I do remember September 11, where I was and what I was doing.

My wife told me on the phone that a plane had struck the World Trade Center and I assumed some crazy pilot had taken his Cessna into one of the buildings. TV coverage would later, grimly, correct that assumption.

I remember, too, watching as the towers fell live on TV. I can't imagine that anyone expected it and the great unblinking electric eye passively observed as 1000's of lives ended in a collapse of steel and fire. The world stood still for a moment and then my thoughts went to the whereabouts of my sister, then living in Connecticut. She was okay. She could see the smoke, but she was okay.
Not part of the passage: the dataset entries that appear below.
BPSe₄ in I4̄; r²SCAN; average QTAIM charge of B 0.80 e; average QTAIM charge of P 0.45 e; average QTAIM charge of Se -0.31 e
LaO(O₂) in Cmcm; r²SCAN; average QTAIM charge of La 2.16 e; average QTAIM charge of O -0.72 e
NbPt₁₄Zn in P4/mmm; r²SCAN; average QTAIM charge of Nb 1.75 e; average QTAIM charge of Pt -0.18 e; average QTAIM charge of Zn 0.83 e
Ba8IrAu2 in C2/m; r2SCAN+rVV10; average QTAIM charge of Ba 0.64 e; average QTAIM charge of Ir -2.05 e; average QTAIM charge of Au -1.54 e
SrMgZn₁₀ in Pmmm; r²SCAN; average QTAIM charge of Sr 1.30 e; average QTAIM charge of Mg 1.55 e; average QTAIM charge of Zn -0.29 e
Zr₂TiPd₄As₄ in Pm; r²SCAN; average QTAIM charge of Zr 1.66 e; average QTAIM charge of Ti 1.51 e; average QTAIM charge of Pd -0.44 e; average QTAIM charge of As -0.77 e
ScMgGe2 in P4/mmm; r²SCAN; average QTAIM charge of Sc 1.44 e; average QTAIM charge of Mg 1.53 e; average QTAIM charge of Ge -1.48 e
La2AgZn4Ga3 in P-4m2; r²SCAN; average QTAIM charge of La 1.50 e; average QTAIM charge of Ag -0.57 e; average QTAIM charge of Zn -0.24 e; average QTAIM charge of Ga -0.49 e
C14H16O in P-1; r2SCAN+rVV10; average QTAIM charge of C 0.06 e; average QTAIM charge of H 0.02 e; average QTAIM charge of O -1.20 e
Fr₂AgScF₆ in Fm3̄m; r²SCAN; average QTAIM charge of Fr 0.94 e; average QTAIM charge of Ag 0.80 e; average QTAIM charge of Sc 2.22 e; average QTAIM charge of F -0.82 e
Sr₄CdZn in P4/mmm; r²SCAN; average QTAIM charge of Sr 0.98 e; average QTAIM charge of Cd -1.96 e; average QTAIM charge of Zn -1.96 e
K₂Pt(SeO₃)₂ in C2/m; r2SCAN+rVV10; average QTAIM charge of K 0.87 e; average QTAIM charge of Pt 0.90 e; average QTAIM charge of Se 2.00 e; average QTAIM charge of O -1.11 e
TmPd₂Ge in Pnma; r²SCAN; average QTAIM charge of Tm 1.70 e; average QTAIM charge of Pd -0.78 e; average QTAIM charge of Ge -0.15 e
NaTlUS₃ in P2₁/m; r2SCAN+rVV10; average QTAIM charge of Na 0.87 e; average QTAIM charge of Tl 0.56 e; average QTAIM charge of U 2.09 e; average QTAIM charge of S -1.17 e
ZrNbCu₂Sn₄ in P4mm; r²SCAN; average QTAIM charge of Zr 1.35 e; average QTAIM charge of Nb 0.82 e; average QTAIM charge of Cu -0.29 e; average QTAIM charge of Sn -0.40 e
YZrSe₃ in C2; r2SCAN+rVV10; average QTAIM charge of Y 1.87 e; average QTAIM charge of Zr 1.89 e; average QTAIM charge of Se -1.25 e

Two days earlier I had flown from Pittsburgh on my way home from the Antiochian Village. I remember joking with an acquaintance named Ibrahim about what trouble I could get in to if I told people my luggage was handled by an Egyptian guy named Ibrahim. We laughed. I presume he made it safely to Los Angeles and then home to Brazil, but I don't know. I do know you can get a nasty body cavity search and maybe a few years in prison for that joke now.

I've not been happy with the world since that time. Its not about fear but more about what the five years since that time have brought out in me and all of us.

I remain disappointed in our leaders for whom this incident continues to evoke not the noblest of the arts of statecraft but a continual and crass game of political advantage. At times it does not seem fair that several thousand innocents were killed while several hundred politicians were spared. And still the actions of the rescuers in New York and the passengers of flight 93 are by far more decent, more noble, more brave, and more pure than anything that has come out of Washington before, during, or since that time, all parties, no exceptions.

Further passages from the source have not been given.